For Christmas, my brother sent me a book called Dirt: The Quirks, Habits and Passions of Keeping House. It has been on my wish list for some time now and I was delighted to receive this book of essays about people’s relationships with the spaces they inhabit. I was disappointed once I started reading it though, since most of the essays appeared to be from people attempting to justify their own sloth. Sure, there were a few where the writers dealt with the dirt of others – having to clean the house of a deceased relative who had been a hoarder, for example. There’s also a section of essays written by people who have worked as maids or housekeepers. And even a couple where the essayists wrote about a specific chore; Laura Shain Cunningham loves to wax her floor, Juliet Eastland is obsessed with sheets.

But most of the essays were from people who hated to clean, about why they hated to clean.

Which is where I begin to feel like a freak, because I like to clean. A lot.

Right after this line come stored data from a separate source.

Approximate values from a learned model for materials that may not exist (not calculations):

formula & functional & remark & electron barrier [eV] \\
\hline
fcc Co (100)/sulvanite-type Cu3VSe4 (100) interface & ML-r2SCAN+rVV10 with HSE06 band edges & this method failed a lab check & 0.63 \\
cubic NbO (110)/cubic AlAs (100) interface & ML-r2SCAN+rVV10 with HSE06 band edges & this method failed a lab check & 0.89 \\
Pm-3m ScAl3(110) on P-3m1 CaMg2N2(10-11), fit 3 & ML-r2SCAN+rVV10 with HSE06 band edges & this method failed a lab check & 1.31 \\
L21 Co2FeSi (110)/orthorhombic Ag2SO4 (011) interface, coincidence cell 2 & ML-r2SCAN+rVV10 with HSE06 band edges & this method failed a lab check & 1.16 \\
rhombohedral Bi3Se4 (0001)/rhombohedral La4Ti3O12 (0001) interface & ML-r2SCAN+rVV10 with HSE06 band edges & this method failed a lab check & 2.93 \\
hcp Lu (10-10)/cubic LiCl (100) interface & ML-r2SCAN+rVV10 with HSE06 band edges & this method failed a lab check & 2.52 \\
Pnnm Pd2B(101) on R-3c InF3(0001) & ML-r2SCAN+rVV10 with HSE06 band edges & this method failed a lab check & 1.41 \\
hexagonal WN (0001)/cubic SiC2N4 (100) interface & ML-r2SCAN+rVV10 with HSE06 band edges & this method failed a lab check & 3.25 \\
Cmcm BaPd(010) on I-42d ZnGeAs2(110) & ML-r2SCAN+rVV10 with HSE06 band edges & this method failed a lab check & 0.57 \\
orthorhombic CrB (111)/orthorhombic PbZrO3 (001) interface & ML-r2SCAN+rVV10 with HSE06 band edges & this method failed a lab check & 1.09 \\
Fm-3m YP(100) on P42/mnm GeO2(100) & ML-r2SCAN+rVV10 with HSE06 band edges & this method failed a lab check & -0.05 \\
cubic Co2MnSi (110)/tetragonal Cu2CdSiTe4 (001) interface & ML-r2SCAN+rVV10 with HSE06 band edges & this method failed a lab check & 0.72 \\
cubic ZrMo2 (111)/rhombohedral NiCl2 (0001) interface & ML-r2SCAN+rVV10 with HSE06 band edges & this method failed a lab check & 1.15 \\
cubic YH2 (111)/hexagonal AlN (10-10) interface & ML-r2SCAN+rVV10 with HSE06 band edges & this method failed a lab check & 2.18 \\
P42/mnm MoO2(100) on F-43m HgTe(100), fit 2 & ML-r2SCAN+rVV10 with HSE06 band edges & this method failed a lab check & 0.05 \\
α-V3S (110)/tetragonal AlGaAs2 (100) [zincblende (110)] interface & ML-r2SCAN+rVV10 with HSE06 band edges & this method failed a lab check & 0.90 \\
γ′-Cu3Al (100)/monoclinic As2Te3 (001) interface & ML-r2SCAN+rVV10 with HSE06 band edges & this method failed a lab check & 0.18 \\
α-Al (110)/defect chalcopyrite ZnIn2Se4 (001) interface, coincidence cell 4 & ML-r2SCAN+rVV10 with HSE06 band edges & this method failed a lab check & 0.38 \\
hexagonal Sr (0001)/chalcopyrite CaGeN2 (001) interface & ML-r2SCAN+rVV10 with HSE06 band edges & this method failed a lab check & 2.10 \\
rhombohedral Ni3Se2 (01-12)/orthorhombic LaAsTe (101) interface & ML-r2SCAN+rVV10 with HSE06 band edges & this method failed a lab check & 0.33 \\
Fm-3m Au(110) on Cmcm CaPtO3(010) & ML-r2SCAN+rVV10 with HSE06 band edges & this method failed a lab check & 1.70 \\
orthorhombic FeB (210)/rhombohedral BaTiO3 (11-20) interface & ML-r2SCAN+rVV10 with HSE06 band edges & this method failed a lab check & 0.25 \\
fcc Au (111)/orthorhombic GeAsSe (001) interface, coincidence cell 2 & ML-r2SCAN+rVV10 with HSE06 band edges & this method failed a lab check & 0.76 \\
orthorhombic Cu2GeTe3 (010)/zinc-blende BeTe (110) interface & ML-r2SCAN+rVV10 with HSE06 band edges & this method failed a lab check & 1.59 \\
hexagonal NbSe2 (0001)/tetragonal BaS3 (001) interface & ML-r2SCAN+rVV10 with HSE06 band edges & this method failed a lab check & 1.40 \\
α-Ti3AlC2 (0001)/monoclinic AlGa3N4 (010) [wurtzite (11-20)] interface & ML-r2SCAN+rVV10 with HSE06 band edges & this method failed a lab check & 1.00 \\
Fm-3m Ir(111) on P63/mmc K3As(0001) & ML-r2SCAN+rVV10 with HSE06 band edges & this method failed a lab check & 0.04 \\
cubic SrTl (100)/tetragonal SrTiN2 (001) interface & ML-r2SCAN+rVV10 with HSE06 band edges & this method failed a lab check & 0.66 \\
fcc Co (110)/orthorhombic Zn2SnO4 (010) [spinel (110)] interface & ML-r2SCAN+rVV10 with HSE06 band edges & this method failed a lab check & 0.33 \\
monoclinic Nb2Se3 (10-1)/scheelite-type ZrGeO4 (001) interface & ML-r2SCAN+rVV10 with HSE06 band edges & this method failed a lab check & 1.76 \\
orthorhombic Pt2Ge3 (100)/cubic MgAl2O4 (111) interface & ML-r2SCAN+rVV10 with HSE06 band edges & this method failed a lab check & 3.59 \\
orthorhombic ZrGe2 (010)/fluorite-type HgF2 (111) interface, coincidence cell 3 & ML-r2SCAN+rVV10 with HSE06 band edges & this method failed a lab check & -0.31 \\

There are things I dislike, and downright hate – hate cleaning the shower for instance, and the shower is the only place in the house where mainstream cleaners make an appearance. I live with wall to wall carpeting and would prefer hardwood floors but it’s a rental and the choice is not mine. So I vacuum and steam clean carpets a lot more than I would like, because with two dogs, you can’t NOT keep the rugs clean or else the places gets too doggy smelling. But I don’t think I actually hate the task itself – just the time it takes up.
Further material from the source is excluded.